Without trust, society splits into warring tribes and parasites prosper. The financial crisis of 2008 is a powerful example of what can happen when individuals or small groups set their own gain above the common good. Meanwhile, the U.S. debt debate shows how political polarization can lead to potentially crippling paralysis.

People are moral creatures, social psychologist Jonathan Haidt writes in “The Righteous Mind.” Citing brain research, evolutionary psychology and the social sciences, Haidt says successful societies use a shared sense of morality to bind citizens to the common good. In a broad sense, religion has been a highly effective tool for building social cohesion and trust. Security expert Bruce Schneier, who charts similar ground in his book “Liars & Outliers,” largely agrees.

Yet people’s moral reactions – feelings of disgust at cheaters and freeloaders, for example – can serve to blind and well as bind. Conservatives may be working from a different moral palette to the one used by the political left. The result, Haidt writes, can be a dialogue of the deaf. Some groups – “Occupy Wall Street” protesters or Obamacare supporters, for example – are motivated by concerns about fairness and sympathy for victims and underdogs. Meanwhile others – like social conservatives and free-market enthusiasts – have a broader set of concerns.

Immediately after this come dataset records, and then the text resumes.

Output of a DFT surrogate for real and hypothetical materials (not calculations).

| Crystal | Symmetry | Case | Theory | Remark | Result |
|---|---|---|---|---|---|
| Ge(110)/YNi3 interface | - | - | ML-r2SCAN with HSE06 band edges | this method failed a lab check | n-type Schottky barrier 0.46 eV |
| amorphous Si47Al44Y9 oxide | - | - | ML-r2SCAN+rVV10 | a learned potential made the glass | elastic modulus (E) 93 GPa |
| a-Zr0.6Zn0.4O2 gate dielectric on 1L WS2 | - | - | ML-r2SCAN with hybrid band edges | a learned potential made the glass; this method failed a lab check | conduction band offset (barrier for electrons) 1.50 eV |
| La2SrCrO6 | C2/m | - | ML-r2SCAN+U | - | hole mass 6.4 m_0 |
| LuZn4 | I4/m | - | ML-r²SCAN | - | resistivity ρ at 300 K 15.4 micro-ohm cm |
| KSb0.25Ta0.75O3/PbZrO3 on SrSnO3(001) | - | - | an ML model of a dielectric-dependent hybrid with spin–orbit coupling | this method failed a lab check | conduction band step from the first layer to the second layer 0.53 eV |
| TlBaAsS4 | P-3m1 | - | ML-r2SCAN+rVV10 | - | CBM effective mass 0.55 m_0 |
| Si(110)/AuCu3 interface, with Sr segregation | - | - | ML-r²SCAN | - | energy per unit interface area 0.55 J/m² |
| K2CaV4O12 | P4/nbm | - | ML-r²SCAN | - | electronic dielectric constant 3.21 |
| a-Hf0.9Y0.1O1.95 gate dielectric on Ge | - | - | ML-r2SCAN with hybrid band edges | a learned potential made the glass; this method failed a lab check | conduction band offset (barrier for electrons) 2.71 eV |
| Ca2Mg3CdNiS7 | R-3m | Th on Ni's site | ML-r2SCAN+rVV10 with HSE06 band edges | further charges may be stable | ε(0/-) − Ev 2.84 eV |
| film of rhombohedral Bi2Te3(0001) on trigonal Pr2O2S(0001) | - | - | ML-r2SCAN+rVV10 with HSE06 band edges | 4f levels left out | valence band step from the substrate to the film 0.31 eV |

## a-SiYTiOx (Si:Y:Ti = 49:43:8)
an ML model of a learned potential results
volumetric mass density: 3.69 g/cm^3

## CaPr4Bi4O13 (C2/m)
ML-r²SCAN results
remark: 4f levels left out
estimated E_gap: 2.37 eV

## Ba4MgF10 (I4/m)
ML-HSE06 results
high-frequency dielectric constant ε∞: 2.20

## AuSb2 on c-BN(001)
ML-r2SCAN with HSE06 band edges results
remark: this method failed a lab check
Ec − EF at the interface: 3.14 eV

## (301)-oriented Se2O5F2 surface (P-42_1c)
ML-r2SCAN+rVV10 results
surface formation energy: 0.14 J/m2

## (010)-oriented CuMgVO4 surface (Cmcm), from the bulk band edges
ML-r²SCAN results
IP: 5.87 eV

## a-SiBNaTiOx (Si:B:Na:Ti = 47:32:14:7)
ML-r2SCAN+rVV10 results
remark: a learned potential made the glass
elastic modulus (E): 45.9 GPa

## Au (001) bonded to S-ended Ti2SC (0001)
ML-r2SCAN+rVV10 results
remark: this method failed a lab check
interface separation energy: 1.44 J/m2

## Al6Zn3SnGe2N12 (I-42m)
ML-r²SCAN results
low-frequency dielectric constant: 9.1

## InBSe2F2 (P3m1)
ML-HSE06 results
high-frequency dielectric constant ε∞: 4.66

## cubic GaP (110)/tetragonal AgGaSe2 (101) interface
ML-r2SCAN+rVV10 with HSE06 band edges results
valence band discontinuity ΔEv (positive if higher in the film): 0.13 eV

## Cs3LiYF7 (P21)
ML-r²SCAN results
hole mass: 16.5 m_e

crystal & symmetry & method & imaginary part of the dielectric constant due to interband transitions at 1.25 eV \\
\hline
CrB-type titanium monoboride & - & ML-r2SCAN & 16.1 \\
TiWSi (titanium tungsten silicide) & No. 194 & ML-r2SCAN & 33.1 \\
Sr$_{3}$Zn$_{9}$Ga$_{4}$Cu$_{3}$Pd$_{3}$ & No. 69 & ML-r2SCAN & 32.6 \\
YMgPd4Sn2 & R-3m & ML-r2SCAN & 14.9 \\
Ti$_{4}$MnCo intermetallic & No. 123 & ML-r2SCAN & 28.7 \\
MgZnIn & P42/mmc & ML-r2SCAN & 37.3 \\
VRuAgGa intermetallic & No. 216 & ML-r2SCAN & 29.1 \\
ZrTiIr$_{14}$ intermetallic & No. 123 & ML-r2SCAN & 50.9 \\
Zr2Sc3CuMoRu3 & Ima2 & ML-r2SCAN & 33.7 \\
Mg$_{4}$RuIrSi$_{2}$ (magnesium ruthenium iridium silicide) & No. 187 & ML-r2SCAN & 12.8 \\
Ca3Pd2CuIn3 & P-62m & ML-r2SCAN & 25.3 \\
CoRhIr intermetallic & No. 63 & ML-r2SCAN & 69 \\
orthorhombic LaPrThCo5Ag & #31 & ML-r2SCAN & 35.2 \\
pyrochlore gadolinium ruthenate & - & ML-r2SCAN & 2.62 \\
TiFeCuMo$_{4}$W & No. 81 & ML-r2SCAN & 50.0 \\
La2Pd4Zn3Sn & P-4m2 & ML-r2SCAN & 27.6 \\
Ca$_{4}$AgBi intermetallic & No. 15 & ML-r2SCAN & 19.4 \\
BCo$_{5}$Ge$_{4}$ & No. 123 & ML-r2SCAN & 23.3 \\
Y$_{2}$RhCu$_{3}$ intermetallic & No. 69 & ML-r2SCAN & 23.7 \\
SrAg$_{3}$Ge (strontium silver germanide) & No. 129 & ML-r2SCAN & 19.7 \\
YbAu$_{2}$Zn$_{4}$ intermetallic & No. 11 & ML-r2SCAN & 36.0 \\
ScMgAuAl & F-43m & ML-r2SCAN & 28.2 \\
La$_{2}$AgAuSi$_{2}$ (lanthanum silver gold silicide) & No. 156 & ML-r2SCAN & 34.1 \\
YEr$_{3}$Sc$_{4}$B$_{48}$ (yttrium erbium scandium boride) & No. 22 & ML-r2SCAN & 3.76 \\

Conservatives, Haidt says, are not immune to questions of fairness, protecting the weak and fighting oppression. But they are also motivated by moral concerns that barely register – or may even be considered immoral – on the left.

Sections of his book could almost have been titled “How a left-leaning academic atheist came to see that conservatives are not just plain wrong.” Haidt lists the “conservative” moral concerns as: loyalty and betrayal; authority and subversion; and sanctity and degradation. Taken to an extreme, these moral motivators can trigger highly tribal and divisive behavior, as seen in controversies over abortion, flag-burning, or excesses in the U.S. response to the attacks of 9/11.

Yet Haidt notes conservatives have an innate ability to appeal to a broader cross-section of people over such concerns, and a cohesive society should address them all. His book is, in part, a plea for Americans on the polarized left and right to understand how each side thinks and reacts in moral terms. Rebuilding trust will serve the common good.

If Schneier agrees with Haidt about the usefulness of moral pressure in keeping groups cohesive and cooperative, he also makes the salutary point that it is impossible – and undesirable – to produce completely compliant societies.

No home, computer system or society can be made entirely safe from attack or subversion, he writes, and trying to do so can end up being counter-productive. Individuals who secede from the values of the society around them may be parasitical – think of self-interested financiers flogging bad mortgages in the 2008 financial meltdown. But they may equally be catalysts of necessary change, as in the Arab Spring or campaigns against slavery. In a police state, as in a failed state, trust is dead, Schneier says. To be healthy, every society needs a few defectors.